This is not omni directional. It looks that way but the woofer and midrange are front-firing. And the tweeter has a circular, closed back. Here is the beam width:

index.php


It narrows to 50 degrees at lower treble. And hugely narrows above 8 kHz.
Yes it is still much more omnidirectional than 95% speaker designs. As I said I don't know if that speaker can provide this but my guess is that it can bring this to the table since it is wide enough.
 
Yes it is still much more omnidirectional than 95% speaker designs.
Why do you think so. Here is a comparison to a standard floor stander. What is different, other than the smooth response, that is?

1679184331357.png


1679184445929.png
 
Thank you for your comment. It’s appreciated.

117Beo90fig3.jpg

Fig.3 Bang & Olufsen BeoLab 90, Narrow mode, 1/6-octave responses of left (blue) and right (red) speakers with DSP correction at listening position.




Not only there is 15dB boost at low frequencies but also +/-5dB between 200-600Hz. Spatially averaged or not there is a huge level difference across the audible range that other speaker does not exhibit

As a comparison, here are a couple of your measurements. Neither has anywhere near as much deviation.
822kef.KEFB2Mfig4.jpg

Fig.4 KEF Blade Two Meta, anechoic response on tweeter axis at 50", averaged across 30° horizontal window and corrected for microphone response, with the complex sum of the nearfield woofer and port responses (black trace below 300Hz).
119Revelfig4.jpg

Fig.4 Revel Performa F228Be, anechoic response on tweeter axis at 50", averaged across 30° horizontal window and corrected for microphone response, with complex sum of nearfield responses plotted below 300Hz.

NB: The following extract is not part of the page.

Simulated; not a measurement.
{"formula": "Cu6OF11", "space_group": "P1", "property": "relaxed structure and formation energy", "method": {"name": "r²SCAN", "program": "dft", "known_error": "On oxides and halides in our tests, it missed measured formation enthalpies by 0.07 eV per atom and volumes by 1% on average. Its competing phases and elements may have used any of our builds. Put on one zero, their energies agreed within 0.13 meV per atom in nine of ten, but about one magnetic run in fifty ended in another state."}, "notes": ["The hull is built from a list of measured and predicted phases of these elements, in the same method. Most of those were relaxed by a learned potential and then loosely by DFT, which in a few left the potential's cell as it was.", "In our tests the cohesive energies of 22 transition metals missed by 0.4 eV per atom on average, and a compound carries its elements' errors in proportion.", "A label such as Cu1 counts that element's sites, in the structure's order.", "The formation energy is relative to fcc Cu, O₂ molecules and F₂ molecules.", "r²SCAN can choose the wrong magnetic order, or give one to a crystal that really has none."], "caution": "Some of these results are doubtful; see the notes after them.", "structure": {"cell": {"a": 4.556, "b": 4.553, "c": 9.775, "alpha": 89.25, "beta": 83.42, "gamma": 88.6}, "sites": [["Cu", "1a", 0, 0, 0], ["Cu", "1a", -0.0008, 0.9961, 0.3429], ["Cu", "1a", 0.4613, 0.5301, 0.4944], ["Cu", "1a", 0.4943, 0.495, 0.8278], ["Cu", "1a", 0.5017, 0.4969, 0.1662], ["Cu", "1a", 0.9957, 0.9961, 0.6551], ["O", "1a", 0.1879, 0.8314, 0.498], ["F", "1a", 0.2067, 0.8048, 0.8449], ["F", "1a", 0.2086, 0.8015, 0.1845], ["F", "1a", 0.2635, 0.3248, 0.6472], ["F", "1a", 0.2794, 0.3012, 0.3145], ["F", "1a", 0.2887, 0.2987, 0.9854], ["F", "1a", 0.699, 0.6984, 0.6758], ["F", "1a", 0.6982, 0.7156, 0.344], ["F", "1a", 0.714, 0.6984, 0.0159], ["F", "1a", 0.7583, 0.223, 0.4778], ["F", "1a", 0.7849, 0.1893, 0.8152], ["F", "1a", 0.7992, 0.193, 0.1612]], "relaxed_in": "r²SCAN", "before_relaxation": {"source": "a calculated one from the Materials Project", "space_group": "P1", "cell": {"a": 4.552, "b": 4.552, "c": 9.698, "alpha": 89.76, "beta": 83.99, "gamma": 88.77}, "sites": [["Cu", "1a", 0, 0, 0], ["Cu", "1a", 0.0017, 0.9942, 0.3416], ["Cu", "1a", 0.4572, 0.5226, 0.4961], ["Cu", "1a", 0.4941, 0.4931, 0.8293], ["Cu", "1a", 0.5057, 0.5013, 0.1668], ["Cu", "1a", 0.9945, 0.9915, 0.659], ["O", "1a", 0.2155, 0.8522, 0.4997], ["F", "1a", 0.2117, 0.8096, 0.8418], ["F", "1a", 0.2166, 0.813, 0.1794], ["F", "1a", 0.2599, 0.3242, 0.6568], ["F", "1a", 0.2767, 0.3173, 0.3192], ["F", "1a", 0.2854, 0.3058, 0.9902], ["F", "1a", 0.7046, 0.687, 0.6723], ["F", "1a", 0.713, 0.7008, 0.3377], ["F", "1a", 0.7175, 0.6916, 0.0104], ["F", "1a", 0.7579, 0.2102, 0.4843], ["F", "1a", 0.7782, 0.1806, 0.8209], ["F", "1a", 0.7952, 0.1888, 0.1627]]}}, "values": {"formation_energy_eV_per_atom": -1.685, "energy_above_hull_meV_per_atom": 39, "cohesive_energy_eV_per_atom": 3.68, "band_gap_eV": 0.31, "density_g_per_cm3": 5.0, "volume_Å3_per_atom": 11.19, "magnetic_order": "ferrimagnetic", "kind_of_order_is_decided_in_this_method": false, "net_moment_μB_per_formula_unit": 1.0, "dimensions_of_bonding": 3, "is_polar": true, "nearest_neighbours_Å": {"Cu–O": 1.83, "Cu–F": 1.89}, "neighbours": {"Cu1, Cu4 and Cu5": "6 F (4 at 1.89 to 1.94 and 2 at 2.29 to 2.40 Å) [CuF₆ octahedron, uneven bonds, angles 74 to 106°]", "Cu2": "5 F (4 at 1.90 to 1.94 and 1 at 2.25 Å) and 1 O at 1.96 Å [CuF₅O octahedron, uneven bonds, angles 75 to 104°]", "Cu3 and Cu6": "1 O at 1.83 to 1.84 Å and 5 F (3 at 1.90 to 1.95 and 2 at 2.30 to 2.36 Å) [CuOF₅ octahedron, uneven bonds, angles 74 to 109°]", "O": "3 Cu (1 at 1.83, 1 at 1.84 and 1 at 1.96 Å)", "F1, F2, F3, F4, F5, F6, F7, F10 and F11": "3 Cu (2 at 1.89 to 1.95 and 1 at 2.25 to 2.34 Å, the nearest two 127 to 139° apart)", "F8 and F9": "3 Cu (2 at 1.90 to 1.92 and 1 at 2.36 to 2.40 Å, the nearest two 134 to 142° apart)"}, "shortest_distances_of_other_pairs_Å": {"Cu–Cu": 3.05}, "lowest_mixture_of_other_formulas": [{"formula": "CuF2", "space_group": "P2_1/c", "share_of_atoms": 0.833, "formation_energy_eV_per_atom": -1.833, "structure_is_from": "the Materials Project"}, {"formula": "Cu2OF2", "space_group": "C2/c", "share_of_atoms": 0.139, "formation_energy_eV_per_atom": -1.414, "structure_is_from": "our own calculations"}, {"formula": "O2", "space_group": "C2/m", "share_of_atoms": 0.028, "formation_energy_eV_per_atom": -0.028, "structure_is_from": "the Materials Project"}], "energy_above_that_mixture_meV_per_atom": 39}, "notes_on_the_results": {"notes": ["DFT reaches this structure both by itself and after a learned potential has taken the relaxation's first steps. No distortion of lower symmetry was looked for, except any that an order of spins or orbitals brings, so the crystal may be unstable against one.", "Through their 6 F, Cu1, Cu4 and Cu5 each share edges with 2 Cu, and corners with 8 Cu (Cu–F–Cu 122 to 139°). Through their 1 O and 5 F, Cu2, Cu3 and Cu6 each share edges with 2 Cu, and corners with 8 Cu (Cu–O/F–Cu 122 to 142°).", "The magnetic order is undecided, since the lowest states are too close to rank with confidence.", "Whether the band gap is direct is left open, since the calculated cell is nearly 3 copies of a smaller one, whose bands it folds together.", "Without a U, the gap in r²SCAN of a compound with moments on an open d shell can be several times too narrow."]}, "run_times": {"relaxation_and_ground_state": ["The learned potential PET-MAD, first guess at the structure, which DFT may not use (18 atoms): 14 s on 4 vCPUs (Intel Xeon).", "r²SCAN single point, 81 runs: from 12 s (18 atoms, 100 k-points, light settings) to 1.9 min (36 atoms, 64 k-points, spin-polarised, light settings) on 16 vCPUs, summing to 40 min.", "r²SCAN relaxation, 6 runs (spin-polarised): from 23 s (18 atoms, 50 k-points, 5 steps) to 1.9 min (18 atoms, 192 k-points, 10 steps) on 16 vCPUs (AMD EPYC), summing to 7.3 min.", "r²SCAN single point with band energies, 2 runs (18 atoms, 192 k-points, spin-polarised): 54 s (bands at 62 k-points) and 91 s (bands at 322 k-points) on 16 vCPUs (AMD EPYC).", "Together these used 13 vCPU-hours."]}}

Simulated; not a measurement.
{"formula": "Hf2MoPt", "space_group": "Fm-3m", "property": "relaxed structure and formation energy", "method": {"name": "r²SCAN", "program": "dft", "known_error": "On alloys and other crystals with few anions or none in our tests, it missed measured formation enthalpies by 0.05 eV per atom and volumes by 1.5% on average. Its competing phases and elements may have used any of our builds. Put on one zero, their energies agreed within 0.13 meV per atom in nine of ten, but about one magnetic run in fifty ended in another state."}, "notes": ["A learned potential took the relaxation's first steps, and DFT finished it. No distortion of lower symmetry was looked for, except any that an order of spins or orbitals brings, so the crystal may be unstable against one.", "The values with spin–orbit coupling rest on a further run, with no atom moved. All the others leave it out.", "The hull is built from a list of measured and predicted phases of these elements, in the same method. Most of those were relaxed by a learned potential and then loosely by DFT, which in a few left the potential's cell as it was.", "In our tests the cohesive energies of 22 transition metals missed by 0.4 eV per atom on average, and a compound carries its elements' errors in proportion.", "The states at the Fermi level are averaged over about 0.1 eV.", "The formation energy is relative to hcp Hf, bcc Mo and fcc Pt.", "The relaxed crystal is itself among the listed phases, one from the Materials Project."], "caution": "Some of these results are doubtful; see the notes after them.", "structure": {"cell": {"a": 6.579}, "sites": [["Hf", "8c", 0.25, 0.25, 0.25], ["Mo", "4a", 0, 0, 0], ["Pt", "4b", 0.5, 0.5, 0.5]], "relaxed_in": "r²SCAN", "before_relaxation": {"source": "a calculated one from the Alexandria database", "space_group": "Fm-3m", "cell": {"a": 6.603}, "sites": [["Hf", "8c", 0.25, 0.25, 0.25], ["Mo", "4a", 0, 0, 0], ["Pt", "4b", 0.5, 0.5, 0.5]]}}, "values": {"formation_energy_eV_per_atom": -0.669, "energy_above_hull_meV_per_atom": 16, "cohesive_energy_eV_per_atom": 6.68, "band_gap_eV": 0.0, "states_at_fermi_level_per_eV_per_atom": 0.33, "unenhanced_sommerfeld_coefficient_mJ_per_K2_per_mol_of_atoms": 0.78, "density_g_per_cm3": 15.11, "volume_Å3_per_atom": 17.8, "magnetic_order": "none", "formation_energy_with_spin_orbit_eV_per_atom": -0.678, "band_gap_with_spin_orbit_eV": 0.0, "states_at_fermi_level_with_spin_orbit_per_eV_per_atom": 0.31, "dimensions_of_bonding": 3, "is_polar": false, "nearest_neighbours_Å": {"Hf–Mo": 2.85, "Hf–Pt": 2.85}, "neighbours": {"Hf": "4 Pt at 2.85 Å, 4 Mo at 2.85 Å and 6 Hf at 3.29 Å", "Mo": "8 Hf at 2.85 Å and 6 Pt at 3.29 Å", "Pt": "8 Hf at 2.85 Å and 6 Mo at 3.29 Å"}, "lowest_mixture_of_other_formulas": [{"formula": "HfMo2", "space_group": "Fd-3m", "share_of_atoms": 0.375, "formation_energy_eV_per_atom": -0.166, "structure_is_from": "the Materials Project"}, {"formula": "Hf2Pt", "space_group": "Fd-3m", "share_of_atoms": 0.375, "formation_energy_eV_per_atom": -0.846, "structure_is_by_analogy": true}, {"formula": "HfPt", "space_group": "Cmcm", "share_of_atoms": 0.25, "formation_energy_eV_per_atom": -1.221, "structure_is_from": "the Materials Project"}], "energy_above_that_mixture_meV_per_atom": 16}, "notes_on_the_results": {"notes": ["Another structure of this formula, one from OQMD in space group P4/mmm, lies 7 meV per atom below the crystal. That structure has a formation energy of −0.676 eV per atom and 18.0 Å³ per atom, and is listed with 4 atoms in its primitive cell. On its own mesh of k-points, that structure's gap is zero in r²SCAN.", "No lower state came from starting with parallel or opposed spins."]}, "run_times": {"relaxation_and_ground_state": ["The learned potential PET-MAD, first guess at the structure, which DFT may not use (4 atoms): 27 s on 4 vCPUs (AMD EPYC).", "r²SCAN single point, 8 runs: from 6 s (4 atoms, 8×8×8 k-mesh, light settings) to 20 s (8 atoms, 256 k-points, spin-polarised, light settings) on 4 vCPUs (Intel Xeon), summing to 82 s.", "r²SCAN relaxation, 2 runs (4 atoms, 4 steps): 9 s (8×8×8 k-mesh) and 18 s (14×14×14 k-mesh) on 4 vCPUs (Intel Xeon).", "r²SCAN single point with band energies (4 atoms, 9×9×9 k-mesh, bands at 108 k-points): 10 s on 4 vCPUs (Intel Xeon).", "r²SCAN single point with density of states (4 atoms, 2,000 k-points): 12 s on 4 vCPUs (Intel Xeon).", "r²SCAN+SOC single point with density of states (4 atoms, 2,000 k-points): 8 s on 16 vCPUs (AMD EPYC).", "Together these used 13 vCPU-minutes."]}}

Rooms behaviour at 20-30 Hz for the B&O vs well above that for the KEF and Revel examples could be the explanation. I get ~15 dB boost from my room's first and second long modes (~25 and 50 Hz respectively) but things are quite different at 70-100 Hz.
 
Never thought these sounded good in the Benz's I'd be in. Always suspected they were more an "audiophile-y" company than a serious audio fidelity one.
They fixed that with the Burmester setups.